DIRECTIONS FOR THIS TASK
Using the text about Qingdao, decide whether it agrees with each of these statements, answering yes or no and quoting the deciding words exactly: (a) German engineers designed the sea bridge; (b) no other city in the province has a higher GDP than Qingdao; (c) the 2018 summit of the Shanghai Cooperation Organization took place in an old, renovated building.

PROVIDED TEXT
Qingdao, A Chinese Gem Along the Yellow Sea


By Kollengode S Venkataraman

I was on business in Qingdao, a major city in Shandong Province in Eastern China.  It is on the western shore of the Yellow Sea, with the South Korean shore to the east, around 500 miles across. With a population of 9 million, it is China’s 18th largest population center. China’s Guangzhou’s population is 45 million; Shanghai’s 35 million; Beijing’s 22 million; and Chengdu’s 18 million. So, you can call it a second-tier city of China. By comparison, Allegheny County’s population is 2 million. 

A major city in China’s One Belt One Road (OBOR) Initiative that connects Asia with Europe, it has the highest GDP of any city in the province. Qingdao is a major seaport, has a naval base, and is an industrial center. It has the longest sea bridge (over 17 miles long), linking the main urban areas, straddling the Jiaozhou Bay. The bridge was designed and built by Chinese engineers to survive larger typhoons and earthquakes.

Thanks to German colonization during the 19th century, Qingdao is also famous for Tsingtao beer, and has the second largest brewery in China.  With its long coastline along the bay, it has several beautiful beaches and vista points.  In 2018, the Shanghai Cooperation Organization held its summit in Qingdao, in a sprawling brand-new building specially built for the meeting.  Several heads of states participated.  The aquatic portion of the Summer Olympics 2012 was held in Qingdao.

EXCERPTED RECORDS
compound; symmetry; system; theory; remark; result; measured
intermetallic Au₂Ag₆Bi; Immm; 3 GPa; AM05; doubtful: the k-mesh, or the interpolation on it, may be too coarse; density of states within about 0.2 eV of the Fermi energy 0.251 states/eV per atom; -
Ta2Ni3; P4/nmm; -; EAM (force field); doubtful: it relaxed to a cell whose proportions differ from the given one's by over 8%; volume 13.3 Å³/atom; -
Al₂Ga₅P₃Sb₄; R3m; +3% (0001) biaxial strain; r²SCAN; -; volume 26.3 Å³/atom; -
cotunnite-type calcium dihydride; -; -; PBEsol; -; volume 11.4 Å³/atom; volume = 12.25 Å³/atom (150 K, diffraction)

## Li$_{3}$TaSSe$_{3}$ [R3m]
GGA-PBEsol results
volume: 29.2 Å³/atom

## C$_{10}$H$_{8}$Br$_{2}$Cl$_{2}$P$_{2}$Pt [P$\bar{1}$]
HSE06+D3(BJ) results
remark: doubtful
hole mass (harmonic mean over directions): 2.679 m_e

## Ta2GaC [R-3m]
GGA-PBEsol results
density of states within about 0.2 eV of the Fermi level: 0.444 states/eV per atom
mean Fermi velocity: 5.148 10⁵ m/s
--
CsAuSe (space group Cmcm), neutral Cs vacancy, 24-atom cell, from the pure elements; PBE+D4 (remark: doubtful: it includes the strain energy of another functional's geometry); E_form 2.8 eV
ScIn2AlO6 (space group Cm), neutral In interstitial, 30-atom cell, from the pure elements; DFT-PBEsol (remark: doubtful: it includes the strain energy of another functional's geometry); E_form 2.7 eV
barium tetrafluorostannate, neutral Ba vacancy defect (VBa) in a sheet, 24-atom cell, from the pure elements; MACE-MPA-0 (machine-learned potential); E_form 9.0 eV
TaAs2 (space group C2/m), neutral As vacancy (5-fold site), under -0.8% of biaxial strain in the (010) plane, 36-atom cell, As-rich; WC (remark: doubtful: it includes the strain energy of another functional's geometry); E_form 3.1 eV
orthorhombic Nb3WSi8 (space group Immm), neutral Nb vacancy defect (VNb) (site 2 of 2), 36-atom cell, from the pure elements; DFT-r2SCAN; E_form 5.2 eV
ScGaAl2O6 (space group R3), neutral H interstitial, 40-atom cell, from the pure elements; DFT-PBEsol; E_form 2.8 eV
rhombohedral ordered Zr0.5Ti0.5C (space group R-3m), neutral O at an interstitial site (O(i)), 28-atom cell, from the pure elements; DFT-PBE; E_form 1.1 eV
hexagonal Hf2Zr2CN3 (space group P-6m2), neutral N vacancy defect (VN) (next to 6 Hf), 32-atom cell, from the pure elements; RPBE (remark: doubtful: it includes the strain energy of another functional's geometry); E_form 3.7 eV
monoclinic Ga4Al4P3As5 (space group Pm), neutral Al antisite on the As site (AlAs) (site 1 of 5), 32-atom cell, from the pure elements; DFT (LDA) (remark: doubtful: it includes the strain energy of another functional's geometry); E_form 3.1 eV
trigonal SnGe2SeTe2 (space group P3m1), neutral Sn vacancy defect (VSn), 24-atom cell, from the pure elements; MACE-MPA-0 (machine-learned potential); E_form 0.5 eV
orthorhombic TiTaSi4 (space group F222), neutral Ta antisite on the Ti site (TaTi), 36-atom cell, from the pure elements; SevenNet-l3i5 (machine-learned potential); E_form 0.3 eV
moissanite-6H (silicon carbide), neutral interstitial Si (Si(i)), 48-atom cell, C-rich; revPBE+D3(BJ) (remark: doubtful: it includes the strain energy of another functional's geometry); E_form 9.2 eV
--
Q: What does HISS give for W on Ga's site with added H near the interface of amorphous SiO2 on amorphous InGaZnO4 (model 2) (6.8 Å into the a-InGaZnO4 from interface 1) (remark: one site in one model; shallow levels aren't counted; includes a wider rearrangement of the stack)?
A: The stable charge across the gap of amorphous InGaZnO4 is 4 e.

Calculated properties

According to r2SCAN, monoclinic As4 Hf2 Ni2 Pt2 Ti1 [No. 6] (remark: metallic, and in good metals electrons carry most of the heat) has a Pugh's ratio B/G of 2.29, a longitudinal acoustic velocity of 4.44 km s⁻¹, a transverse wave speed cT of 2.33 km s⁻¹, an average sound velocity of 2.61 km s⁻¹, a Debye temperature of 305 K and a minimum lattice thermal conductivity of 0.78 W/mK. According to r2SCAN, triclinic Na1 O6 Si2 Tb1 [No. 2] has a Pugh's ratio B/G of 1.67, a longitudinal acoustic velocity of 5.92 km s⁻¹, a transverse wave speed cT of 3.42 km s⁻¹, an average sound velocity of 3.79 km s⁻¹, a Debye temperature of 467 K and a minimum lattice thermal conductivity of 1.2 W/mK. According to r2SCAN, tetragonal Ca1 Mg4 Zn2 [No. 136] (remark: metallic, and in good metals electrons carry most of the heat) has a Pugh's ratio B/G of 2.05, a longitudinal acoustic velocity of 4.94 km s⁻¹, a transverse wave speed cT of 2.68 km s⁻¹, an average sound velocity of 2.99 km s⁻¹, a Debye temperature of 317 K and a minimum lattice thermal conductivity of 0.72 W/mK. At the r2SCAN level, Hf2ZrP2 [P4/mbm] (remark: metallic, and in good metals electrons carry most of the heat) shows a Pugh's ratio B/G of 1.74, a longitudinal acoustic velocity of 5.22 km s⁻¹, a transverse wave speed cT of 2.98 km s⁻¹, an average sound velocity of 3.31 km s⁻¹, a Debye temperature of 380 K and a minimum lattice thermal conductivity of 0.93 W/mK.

EXPECTED OUTPUT
(a) No: "The bridge was designed and built by Chinese engineers"
(b) Yes: "it has the highest GDP of any city in the province"
(c) No: "in a sprawling brand-new building specially built for the meeting"